Rachel McAdams is the cute young thing with gumption this time around. Her Becky Fuller has just been let go as a producer of a local New Jersey morning talk show... just when she thought she was going to land a promotion! The nerve and humiliation! It doesn't take her long to pull herself up by her bootstraps and set her sights higher, like her dream job of working for NBC's Today show. But, well, fourth-rated network IBS's morning competition Daybreak will do as well.
As often happens in the movies, 28-year-old Becky blows into Daybreak like an over-caffeinated twitching schoolgirl, and single-handedly attempts to revitalize the struggling show. She hires cranky pants--no, SUPER cranky pants old-school newsman Mike Pomeroy (Harrison Ford) to work with longtime co-host Colleen Peck (Diane Keaton) to give the show a new reputation. Problem is, the two co-hosts HATE each other, and Pomeroy is so stubbornly resentful of being there in the first place, that he refuses to do "fluffy" stories (remember, this IS morning news).
Morning Glory is extremely predictable. Becky gets a hot love interest (thankfully NOT Harrison Ford, but instead Patrick Wilson, who knows how to work a pair of jeans and a t-shirt).
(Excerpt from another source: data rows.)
First-principles data

According to r2SCAN+rVV10, cobalt(0001) on top of Si-terminated lanthanum oxyorthosilicate (010) (X1 oxyorthosilicate structure) (remark: this method failed a lab check: a work of adhesion's change between two substrates) has a work of separation of 1.02 J/m2, an adhesion energy W$_{ad}$ (capped at twice the metal's surface energy) of 1.02 J/m2 and a θ$_c$ of 127 deg.
According to r2SCAN+rVV10, Cmcm NiB(010) on P-3m1 PtTe2(0001) has a work of separation of 1.08 J/m2, a shortest interatomic distance across the interface of 2.50 Å and a work function difference (NiB minus PtTe$_2$) of 0.68 eV.
According to r2SCAN+rVV10, Ia-3 Lu2O3(110) on Pm-3m LaAlO3(110) has a work of separation of 1.85 J/m2, a shortest interatomic distance across the interface of 2.12 Å and an interfacial dipole of -0.83 eV.
According to r2SCAN+rVV10, the monoclinic hafnium oxide (111)/LaCuO$_2$(01$\bar{1}$2) interface has a work of separation of 1.47 J/m2, a shortest interatomic distance across the interface of 2.06 Å and an interfacial dipole of 1.68 eV.
According to r2SCAN+rVV10, CuZn(110) on Pd2Si(10−11) (Fe2P structure) has a work of separation of 2.71 J/m2, an adhesion energy W$_{ad}$ (capped at twice the metal's surface energy) of 2.71 J/m2, a θ$_c$ of 47 deg and a metal–substrate distance of 1.64 Å.
According to r2SCAN+rVV10, R-3m RbPrSe2(10-14) on Pnnm OsSb2(110) has a work of separation of 0.52 J/m2, a shortest interatomic distance across the interface of 2.74 Å and an interfacial dipole of -0.96 eV.
At the r2SCAN+rVV10 level, P3221 CaIr2P2(0001) on F-43m BP(111)B shows a work of separation of 2.42 J/m2, a shortest interatomic distance across the interface of 2.21 Å and an interfacial dipole of -1.31 eV.
At the r2SCAN+rVV10 level, the dimolybdenum nitride (101)/Pd$_{20}$Te$_7$(11$\bar{2}$0) interface shows a work of separation of 4.12 J/m2, a shortest interatomic distance across the interface of 2.67 Å and a work function difference (Mo$_2$N minus Pd$_{20}$Te$_7$) of -1.28 eV.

And of course this love interest really adds nothing to the story except eye-candy on both levels, and serves to reaffirm the All-American Girl quality of the lead.
Unlike The Devil Wears Prada, which featured two great scene-stealing performances by Emily Blunt and Meryl Streep, Morning Glory has, well, a lot of nice performances. Ford looks like he is just playing the grump that we see in front of the press, and sure McAdams is perky and cute, but why oh why do I always think she is the same person as Elisabeth Banks? Is it just me? Having the most fun is Diane Keaton, for basically letting loose without having to play a crazed mother-in-law or quirky relative for a change.
But despite the fact that I won't remember much about this fluffy film for any length of time afterward, I still found myself enjoying Morning Glory. The lines were a touch more clever than you expected, and despite its predictability, the movie moved along at a pleasant clip. Morning Glory made me smile and laugh often, and sometimes that is just about the type of movie you can handle.